Resampling with replacement
The most common way to address this issue is based on a resampling procedure. This approach is extremely simple, but, unfortunately, it has many drawbacks. Considering the previous example, we could decide to upsample the class 1, so as to match the number of samples belonging to class 0. However, we can only use the existing data and, after every sampling step, we restart from the original dataset (replacement). To better understand the procedure, let's suppose that we generate the dataset by employing the scikit-learn make_classification function (we are going to use it lots of times in the upcoming chapters):
from sklearn.datasets import make_classification
nb_samples = 1000
weights = (0.95, 0.05)
X, Y = make_classification(n_samples=nb_samples, n_features=2, n_redundant=0, weights=weights, random_state=1000)
We can check the shape of the two subarrays like so:
print(X[Y==0].shape)
print(X[Y==1].shape)
(946, 2) (54, 2)
As expected (we have imposed a class weighting), the first class is dominant. In upsampling with replacement, we proceed by sampling from the dataset that's limited to the minor class (1), until we reach the desired number of elements. As we perform the operation with replacement, it can be iterated any number of times, but the resultant dataset will always contain points sampled from 54 possible values. In scikit-learn, it's possible to perform this operation by using the built-in resample function:
import numpy as np
from sklearn.utils import resample
X_1_resampled = resample(X[Y==1], n_samples=X[Y==0].shape[0], random_state=1000)
Xu = np.concatenate((X[Y==0], X_1_resampled))
Yu = np.concatenate((Y[Y==0], np.ones(shape=(X[Y==0].shape[0], ), dtype=np.int32)))

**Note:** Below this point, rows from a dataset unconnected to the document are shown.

Calculated properties

Task: estimate the HSE06 hybrid DFT result for rhombohedral ZnGaBO<sub>4</sub> (R3).
Answer: calculated minimum vertical gap between the valence and conduction bands 5.06 eV

Q: What does r2SCAN meta-GGA give for Cr3CN2 (P4/mmm)?
A: The volumetric mass density is 5.56 g/cm3, the decomposition energy (negative if stable) is 715 meV atom⁻¹, the cohesive energy per atom is 4.47 eV/atom and the density of states at the Fermi energy is 0.48 per eV per atom.

Q: What does r2SCAN meta-GGA give for orthorhombic Pr<sub>2</sub>GaAl<sub>2</sub>Ge (Pmm2)?
A: The clean-limit coherence length (r2SCAN) is 2729 nm, the intrinsic London penetration depth calculated with r²SCAN is 65 nm, the twice the first moment of the Eliashberg function α²F(ω) in r2SCAN is 125 meV² and the logarithmic average phonon frequency ω<sub>log</sub> is 14.1 meV.

Task: estimate the r2SCAN meta-GGA result for orthorhombic La<sub>13</sub>Bi<sub>11</sub>O<sub>24</sub>Se<sub>12</sub>(011) (Amm2).
Answer: surface energy 0.76 J m-2

Q: What does r2SCAN meta-GGA give for orthorhombic TaMoCN (Pmm2)?
A: The volumetric mass density is 11.88 g/cm3, the decomposition energy (negative if stable) is 23 meV atom⁻¹, the cohesive energy per atom is 7.23 eV/atom and the density of states at the Fermi energy is 0.08 per eV per atom.

Q: What does HSE06 hybrid DFT give for cubic LiTaIrGa (F-43m)?
A: The calculated E<sub>gap</sub> is 1.45 eV.

Task: estimate the DFT (PBEsol) result for orthorhombic Pd<sub>3</sub>S (Cmcm).
Answer: total magnetic moment per atom 0.00 μB/atom

Task: estimate the HSE06 hybrid DFT result for cubic GaVO<sub>4</sub> (Pa-3).
Answer: calculated minimum vertical gap between the valence and conduction bands 5.35 eV

Q: What does r2SCAN with the gap of HSE06, with independent particles give for rhombohedral Lu<sub>4</sub>TiSn<sub>3</sub>O<sub>14</sub> (R-3m)?
A: The max. principal optical refractive index extrapolated to zero photon energy is 2.01 and the WDD single-effective-oscillator energy E<sub>o</sub> is 9.8 eV.

In experiments on Dy6WO12 (phase not stated), the formation enthalpy is -6543 kJ/mol (298 K).
Q: What does r2SCAN meta-GGA give for Dy6WO12 (P21/c)?
A: The ΔH<sub>f</sub> is -3.62 eV/atom.

Q: What does r2SCANh, of the electrons alone, at long wavelengths give for ilmenite-type TiSnO<sub>3</sub>?
A: The linear birefringence is 0.189 and the index of refraction is 2.207.

Q: What does perturbation theory (r2SCAN) give for triclinic Y<sub>2</sub>Sc<sub>2</sub>Te<sub>2</sub>Se<sub>3</sub>S<sub>2</sub> (P-1) (temperature: 600, bands: hse06, carriers: holes, doping: 19)?
A: The AMSET input high-frequency relative permittivity is 31.3.

Q: What does r2SCAN+rVV10 give for orthorhombic LiIn<sub>3</sub>AlP<sub>3</sub>TeS (Imm2)?
A: The V/N is 24.8 Å3/atom.

Q: What does r2SCAN meta-GGA give for monoclinic RbV<sub>3</sub>Mo<sub>2</sub>O<sub>14</sub> (Cm)?
A: The total magnetic moment per atom is 0.00 μB/atom.

Q: What does DFT (PBEsol) give for orthorhombic HgPt<sub>2</sub>O<sub>6</sub> (Pnnm)?
A: The total magnetic moment per atom is 0.00 μB/atom.

Q: What does HSE06 hybrid DFT give for cubic Mg<sub>3</sub>CdS<sub>4</sub> (Pm-3m)?
A: The ΔH<sub>f</sub> is -1.33 eV/atom.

The function samples from the subarray X[Y==1], generating the number of samples selected through the n_samples parameters (in our case, we have chosen to create two classes with the same number of elements). In the end, it's necessary to concatenate the subarray containing the samples with label 0 to the upsampled one (the same is also done with the labels). If we check the new shapes, we obtain the following:
print(Xu[Yu==0].shape)
print(Xu[Yu==1].shape)
(946, 2) (946, 2)
As expected, the classes are now balanced. Clearly, the same procedure can be done by downsampling the major class, but this choice should be carefully analyzed because, in this case, there is an information loss. Whenever the dataset contains many redundant samples, this operation is less dangerous, but, as can often happen, removing valid samples can negatively impact the final accuracy because some feature values could never be seeded during the training phase. Even if resampling with replacement is not extremely powerful (as it cannot generate new samples), I normally suggest upsampling as a default choice. Downsampling the major class is only justified when the variance of the samples is very small (there are many samples around the mean), and it's almost always an unacceptable choice for uniform distributions.